[[ Excerpted text open ]]
Then, the final relation-level attention is normalized with a softmax function to obtain the weight of each similar user:

$\displaystyle\omega^{u}_{(n,l)}=\frac{\exp(\omega^{*}_{(n,l)})}{\sum_{j\in L_{% n}}\exp(\omega^{*}_{(n,j)})},$ (18)

where $L_{n}$ denotes all similar users that user $n$ has, the number is equivalent to the degree of nodes in the multi-graph.

With these learned weights, we can obtain the final embedding $\mathbf{v}_{u}$ of user $u$ in IRM layer as follows:

$\displaystyle\mathbf{v}_{u}=\sum_{l\in L_{n}}\omega^{u}_{(n,l)}f^{u}_{(n,l)}.$ (19)

3.3 Information fusion

It is crucial to merge these different embeddings effectively for the separately modeled multi-attribute information and implicit relationships. In this work we investigated three methods to summarize the individual embeddings into a single embedding vector( $U_{u}$ for user $u$ and $I_{i}$ for item $i$ ): element-wise sum, concatenate, and attention mechanism. The actual operation of these three methods is described in Table 1. We experimentally compared them in Section 4.
[[ Excerpted text closed ]]
• Task: Using the excerpted text on user and item embeddings, explain in one or two sentences why the final relation-level attention is normalized with a softmax function and what the resulting weights are then used to obtain.
[[ Entries provided open ]]
Relaxed structures: Fd-3m ZnAl2S4(110) on Fd-3m Ge(110)

1 cell of ZnAl2S4(110) on 3 of Ge(110), with [1-10] along [1-1-2]; the film is strained by −1.8% and −1.8% in the plane and +1.4% along its normal. The learned potential PET-MAD placed the film on the substrate, for up to three pairs of terminations. DFT then relaxed up to 6 Å on each side of the interface, with the rest of the substrate held and the rest of the film rigid, and the same atoms of each slab alone.

The interface (24 Al, 66 Ge, 6 H, 48 S and 12 Zn atoms), relaxed in r2SCAN+rVV10:
156
Lattice="4.0008 5.658 0 -8.0016 5.658 0 0 0 60.48" pbc="T T F"
H 0.011 1.942 7.891
H -6 5.136 7.887
H -1.999 5.136 7.887
H 2.002 5.136 7.887
H -3.99 7.6 7.891
H 0.011 7.6 7.891
Ge -3.997 2.852 9.133
Ge 0.004 2.852 9.133
Ge -1.997 4.229 9.133
Ge 2.004 4.229 9.133
Ge -3.997 8.509 9.133
Ge -1.997 9.887 9.133
Ge 0.004 1.418 11.104
Ge -5.998 5.659 11.104
Ge -1.997 5.659 11.104
Ge 2.004 5.659 11.104
Ge -3.997 7.076 11.104
Ge 0.004 7.076 11.104
Ge -3.999 2.829 13.107
Ge 0.002 2.829 13.107
Ge -5.999 4.246 13.106
Ge -1.998 4.246 13.106
Ge 2.003 4.246 13.106
Ge -3.999 8.487 13.107
Ge 0 1.415 15.107
Ge -6.001 5.658 15.107
Ge -2 5.658 15.107
Ge 2 5.658 15.107
Ge -4.001 7.072 15.107
Ge 0 7.072 15.107
Ge -4.001 2.829 17.107
Ge 0 2.829 17.107
Ge -6.001 4.244 17.107
Ge -2 4.244 17.107
Ge 2 4.244 17.107
Ge -4.001 8.487 17.107
Ge 0 1.415 19.108
Ge -6.001 5.658 19.108
Ge -2 5.658 19.108
Ge 2 5.658 19.108
Ge -4.001 7.072 19.108
Ge 0 7.072 19.108
Ge -4.001 2.829 21.108
Ge 0 2.829 21.108
Ge -6.001 4.244 21.108
Ge -2 4.244 21.108
Ge 2 4.244 21.108
Ge -4.001 8.487 21.108
Ge 0 1.415 23.109
Ge -6.001 5.658 23.109
Ge -2 5.658 23.109
Ge 2 5.658 23.109
Ge -4.001 7.072 23.109
Ge 0 7.072 23.109
Ge -0.047 2.807 25.091
Ge 1.948 4.224 25.087
Ge -5.996 4.25 25.1
Ge -2.015 4.261 25.112
Ge -4.008 8.509 25.098
Ge -0.011 8.485 25.132
Ge -0.069 1.356 27.042
Ge -6 5.703 27.045
Ge -2.036 5.636 27.135
Ge 1.938 5.589 27.103
Ge -4.004 7.124 27.113
Ge -0.037 7.087 27.202
Ge -4.057 3.267 28.917
Ge 1.735 4.026 29.022
Ge -3.952 8.708 29.027
Ge -0.144 2.455 29.176
Ge -1.864 4.263 29.233
Ge -6.067 4.655 29.27
S 1.175 5.484 30.694
Zn -7.272 6.424 30.749
S -3.243 7.356 30.796
Al -1.177 5.936 31.036
S -0.363 7.699 32.326
S -3.953 10.472 32.381
Zn 1.834 4.163 32.503
S -6.13 7.504 32.487
S -2.28 4.827 32.658
Al -4.128 6.28 32.75
Al -2.286 8.884 32.655
S -5.304 4.83 34.105
S -1.154 1.935 34.347
Al -1.168 6.2 34.252
Al -7.269 6.27 34.251
S -3.132 7.592 34.31
S 0.764 4.85 34.398
Al -0.216 3.338 36.009
Al 1.852 6.259 36.02
S -0.201 7.484 36.03
Zn -4.184 4.105 36.054
S -2.043 4.875 36.07
S -6.322 7.547 36.053
S -4.156 10.612 36.052
Zn -4.247 8.38 36.2
S -1.114 1.928 37.703
S 0.767 4.838 37.704
Al -7.175 6.213 37.846
Al -1.174 6.212 37.845
S -5.234 4.838 37.988
S -3.114 7.585 37.986
Zn -2.15 2.656 39.636
Zn 1.803 4.112 39.635
S -2.15 4.941 39.636
Al -4.175 6.211 39.636
S -6.194 7.483 39.635
S -0.307 7.556 39.635
Al -2.174 9.04 39.634
S -4.04 10.525 39.635
S -5.234 4.838 41.283
S -3.115 7.586 41.282
Al -7.176 6.212 41.424
Al -1.174 6.213 41.426
S -1.113 1.927 41.566
S 0.767 4.838 41.567
Al -0.174 3.382 43.214
Zn -4.199 4.112 43.214
S -2.04 4.867 43.214
Al 1.827 6.211 43.215
S -0.193 7.483 43.214
S -6.308 7.556 43.214
Zn -4.151 8.314 43.215
S -4.151 10.599 43.215
S -1.114 1.928 44.862
S 0.767 4.838 44.863
Al -7.175 6.213 45.005
Al -1.174 6.212 45.004
S -5.234 4.838 45.147
S -3.114 7.585 45.145
Zn -2.272 2.743 46.664
Zn 1.734 4.159 46.843
S -2.125 4.974 46.827
Al -4.154 6.169 46.788
S -6.162 7.507 46.752
S -0.326 7.519 46.827
Al -2.126 9.036 46.789
S -4.057 10.485 46.754
S -3.06 7.546 48.414
S -1.102 1.917 48.506
S -5.241 4.844 48.483
Al -7.152 6.199 48.454
S 0.738 4.856 48.849
Al -1.175 6.211 48.841
Zn -4.365 8.466 49.875
Al -0.468 3.3 50.228
Al 1.806 6.509 50.226
S -6.375 7.685 50.246
S -4.293 10.623 50.24
S -2.067 4.841 50.513
S -0.176 7.514 50.506
Zn -4.322 4.195 50.72
Al -7.067 6.132 51.759
S -0.973 1.821 52.053
S -5.447 4.99 52.565

The strained slab of Fd-3m ZnAl2S4(110) alone (24 Al, 48 S and 12 Zn atoms), relaxed in r2SCAN+rVV10:
84
Lattice="4.0008 5.658 0 -8.0016 5.658 0 0 0 35.84" pbc="T T F"
S 0.539 4.92 6.792
S -3 7.421 7.284
Al -1.09 6.071 7.579
Zn 1.672 4.12 8.633
S -6.207 7.439 8.824
S -4.084 10.443 8.823
S -2.324 4.897 9.091
Al -4.216 6.442 9.101
S -0.395 7.628 9.088
Al -2.483 8.896 9.101
Zn -2.364 2.728 9.422
S -5.287 4.796 10.491
Al -7.2 6.15 10.51
S -3.131 7.515 10.818
S -1.087 1.827 10.93
S 0.737 4.782 10.852
Al -1.182 6.138 10.877
Al -0.152 3.319 12.55
Zn -4.283 4.088 12.502
S -6.351 7.46 12.517
S -4.152 10.57 12.517
S -2.08 4.771 12.582
Al 1.818 6.107 12.551
S -0.193 7.441 12.582
Zn -4.287 8.333 12.668
S -1.139 1.865 14.197
S 0.743 4.776 14.198
Al -1.199 6.15 14.339
Al -7.2 6.15 14.341
S -5.259 4.776 14.482
S -3.138 7.522 14.481
Zn -2.175 2.593 16.131
Zn 1.778 4.049 16.129
S -2.175 4.878 16.13
Al -4.199 6.149 16.13
S -6.218 7.421 16.129
S -0.331 7.493 16.129
Al -2.199 8.977 16.129
S -4.065 10.462 16.129
S -5.259 4.776 17.778
S -3.139 7.523 17.777
Al -7.2 6.15 17.919
Al -1.199 6.15 17.921
S -1.138 1.865 18.06
S 0.743 4.776 18.062
Al -0.198 3.319 19.708
Zn -4.223 4.049 19.709
S -2.064 4.804 19.709
Al 1.802 6.149 19.709
S -0.217 7.421 19.709
S -6.332 7.493 19.709
Zn -4.175 8.251 19.71
S -4.175 10.536 19.71
S -1.139 1.865 21.356
S 0.743 4.776 21.357
Al -1.199 6.15 21.498
Al -7.2 6.15 21.5
S -5.259 4.776 21.641
S -3.138 7.522 21.64
Zn -2.297 2.681 23.159
S -6.186 7.445 23.247
S -4.081 10.422 23.249
Zn 1.709 4.096 23.338
S -2.15 4.911 23.322
Al -4.178 6.107 23.283
S -0.35 7.456 23.322
Al -2.151 8.973 23.284
Al -7.177 6.137 24.948
S -3.085 7.483 24.908
S -1.127 1.854 25
S -5.265 4.782 24.977
S 0.714 4.794 25.343
Al -1.2 6.149 25.335
Zn -4.389 8.404 26.369
Al -0.493 3.238 26.722
Al 1.781 6.447 26.721
S -6.4 7.623 26.74
S -4.318 10.561 26.735
S -2.092 4.779 27.007
S -0.2 7.451 27.001
Zn -4.346 4.132 27.215
Al -7.092 6.07 28.253
S -0.997 1.759 28.547
S -5.472 4.927 29.059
[[ Entries provided closed ]]
• Written answer: The final relation-level attention is normalized with a softmax function to obtain the weight of each similar user. These learned weights are then used to obtain the final embedding $\mathbf{v}_{u}$ of user $u$ in the IRM layer.